JERUSALEM (Reuters) - Israel's right-wing Prime Minister-designate Benjamin Netanyahu has abandoned efforts to woo centrist Tzipi Livni into forming a broad coalition government, a spokeswoman said on Saturday.

The decision, made after a second round of negotiations on Friday ended in disagreement, increased the likelihood that Netanyahu's Likud party would turn to rightist factions opposed to territorial withdrawals in peace talks with the Palestinians.

Livni, currently foreign minister, has accused Netanyahu of insufficient commitment to the U.S.-sponsored two-state vision

-- a future Palestine created in the West Bank and Gaza Strip, territories Israel captured in the 1967 Middle East war.

Netanyahu, an ex-premier whose popularity was buoyed by jitters at the Islamist Hamas takeover of Gaza after Israel withdrew in 2005, wants contacts with the Palestinians to focus on economic and security issues rather than territory.

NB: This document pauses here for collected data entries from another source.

- wurtz-kesterite Ag₂ZnSiS₄: HSE06 calculated direct gap Eg^dir 3.05 eV, density 4.29 g/cm³, energy relative to competing phases -20 meV atom⁻¹; vs observed: band gap 3.28 eV (monoclinic, direct), density 4.366 g/cm³ (monoclinic, calculated from X-ray cell)
- indium(I) bromide (Cmcm): HSE06 calculated direct gap Eg^dir 1.70 eV; vs observed: smallest direct gap 2.33 eV (2 K, polarised reflection)
- HgAu₂I₄ (C222): HSE06 calculated direct gap Eg^dir 1.62 eV
- lithium tetrafluoroaluminate (Cccm): PBE0 calculated direct gap Eg^dir 10.58 eV, density 2.54 g/cm³
- cesium lead chloride (R3̄c): HSE06 calculated direct gap Eg^dir 2.92 eV
- Hg3SnF6 (P-1): HSE06 calculated direct gap Eg^dir 2.85 eV
- UOI₄ (I4/m): HSE06 calculated direct gap Eg^dir 1.54 eV
- AgInSiSe4 (I-4): HSE06 calculated direct gap Eg^dir 2.46 eV
- Pb2MgTeO6 (Fm-3m): HSE06 calculated direct gap Eg^dir 4.22 eV, density 8.67 g/cm³, energy relative to competing phases 25 meV atom⁻¹
- antimony trifluoride (C2/m): r2SCAN+rVV10 calculated direct gap Eg^dir 4.74 eV
- scandium pyrogermanate (C2/c): HSE06 calculated direct gap Eg^dir 5.71 eV
- Li₂Al₃O₄N (Cmc2₁): HSE06 calculated direct gap Eg^dir 5.61 eV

DFT results

Formula	Symmetry	System	Functional	Ionization potential [eV]
Na2S2O7 (sodium pyrosulfate)	No. 2	(001) face, terminated by O over 2 O, from the bulk band edges	r²SCAN	7.94
Cu2HgSiSe3S	Cm	(110) surface, ending in half a plane of Hg over Se, from the bulk band edges	r²SCAN	4.74
C8H6Br2Cl2CuN4(100) surface	No. 14	terminated by Br over Cl, from the bulk band edges	r2SCAN+rVV10	6.39
In4As3P(010) surface	No. 25	terminated by InAs over InP, from the bulk band edges	r2SCAN+rVV10	5.13
Hg2MgS3(110) surface	No. 36	terminated by MgHgS2 over MgHgS2, from the bulk band edges	HSE06	6.42
alpha-GeTe	R3m	(11-20) surface, ending in half a plane of GeTe over GeTe, from the bulk band edges	r2SCAN+rVV10	4.58
GaHg2AgS4(001) surface	No. 121	terminated by a half-occupied layer of Hg over 2 S, from the bulk band edges	r²SCAN	5.55
Al3GaAs4(110) surface	No. 215	terminated by GaAlAs2 over Al2As2, from the bulk band edges	HSE06	5.72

First-principles data

| formula | system | method | remark | vertical optical transition energy for electron ionization at q = -2 [eV] |
|---|---|---|---|---|
| m-hafnium(IV) oxide | Ru interstitial, net spin 1 μB at charge -1 and 0 μB at charge -2 | HISS | one charge is never the lowest (negative U); such values missed their lab check | 1.96 |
r2SCAN+D4 gives CdI2-type GeI2 in P-3m1 (no spin) a mean atomic volume of 36 Å³/atom. As measured, GeI2 (P-6m2) has a volume of 32.94 Å³/atom (diffraction).
GGA-PBE gives C2 Si1 V1 Zr6 in Fm-3m a mean atomic volume of 18 Å³/atom.
PBE0 predicts that F6 In1 K1 Rb2 in Fm-3m has a mean atomic volume of 19 Å³/atom. Experimentally, it has a volume of 18.78 Å³/atom (298 K, diffraction).
GGA-PBE gives B6 Ni1 Sc2 in P4/mbm (spin-paired calculation) a mean atomic volume of 10 Å³/atom.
Calculations on Ti3Ru2Mg3 (P-62m, #189) with DFT-r2SCAN yield a volume of 17.3 Å³/atom.
With MS2, we obtain for SbSO (I4/mmm, #139) (6 GPa) a theoretical band gap of 0.00 eV.
Calculations on MoO3 (P-42_1m, #113) with DFT-PBEsol yield an onset of strong absorption (10 per μm) of 2.445 eV, a reflectance at 589 nm of 26.13 %, a refractive index at 589 nm of 3.091, an extinction coefficient at 589 nm of 0.037, a refractive index at 193 nm of 1.858 and an extinction coefficient at 193 nm of 1.320. Measurements on MoO3 (Pnma) find a refractive index of 2.3.
Calculations on SrNbNO2 (Ima2, #46) with vdW-DF3-opt2 yield a volume of 13.4 Å³/atom.
With DFT-r2SCAN, we obtain for Cd3Sn2Se3TeS (Cm, #8) an electron effective mass of 0.40 m_e.
Calculations on Au5Cd (P-62m, #189) (same cell size and shape as Au5Zn) with r²SCAN+D4 yield a theoretical band gap of 0.00 eV.
With evGW@r²SCAN, we obtain for K3AlF6 (I4/m, #87) (same cell size and shape as Rb3AlF6) a theoretical smallest direct gap of 11.35 eV.
Calculations on Sc3Cu4 (I4/mmm, #139) with r²SCAN+rVV10 yield a theoretical band gap of 0.00 eV.
With DFT-r2SCAN, we obtain for AlAg3Cu4 (Pmm2, #25) a density of states within about 0.2 eV of the Fermi level of 0.259 states/eV per atom.
Calculations on CaPbTe2 (P4/mmm, #123) with PET-OMAD-S (machine-learned potential) yield a volume of 32.5 Å³/atom.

The courtship is over. We are not scheduling any more talks with Kadima, said Dina Libster, a Netanyahu spokeswoman, referring to Livni's and Prime Minister Ehud Olmert's party.

If Livni wants to rethink her approach and contact us, she is welcome to.

A February 10 election to choose Olmert's successor gave Kadima, under Livni, the biggest number of parliament seats. But it also created a majority bloc of rightist factions, leading President Shimon Peres to task Netanyahu with forming a new government.

Saying political stability was needed to address challenges on the Palestinian front, a gathering economic crisis, and Israeli fears of Iran's nuclear programme, Netanyahu has expressed desire to lead as broad a coalition as possible.

Kadima said it would not be won over.

What Netanyahu wants is for us to provide cover for what will be a narrow right-wing government, and we won't do that, said a senior party official. We are content to lead the opposition and prove that we're the best alternative.

Losing Kadima as a potential partner leaves the center-left Laborparty of Defense Minister Ehud Barak, with whom Netanyahu was scheduled to hold a new round of talks on Sunday. But Barak's office played down expectations of a breakthrough.

Barak has made clear that Labour is destined for the opposition, one aide said.

Likud's likeliest ally appears to be the ultranationalist Yisrael Beiteinu party, which came third in the election.

That would mean a top cabinet post for the party's leader, Avigdor Lieberman, whose questioning of the loyalty of Israeli Arabs and hawkish talk on regional issues has prompted political analysts to predict a clash with the Obama administration.

I would certainly prefer the defense portfolio, Lieberman told Israel's Channel Two television. Yisrael Beiteinu is fit to handle any portfolio, and no one will disqualify us.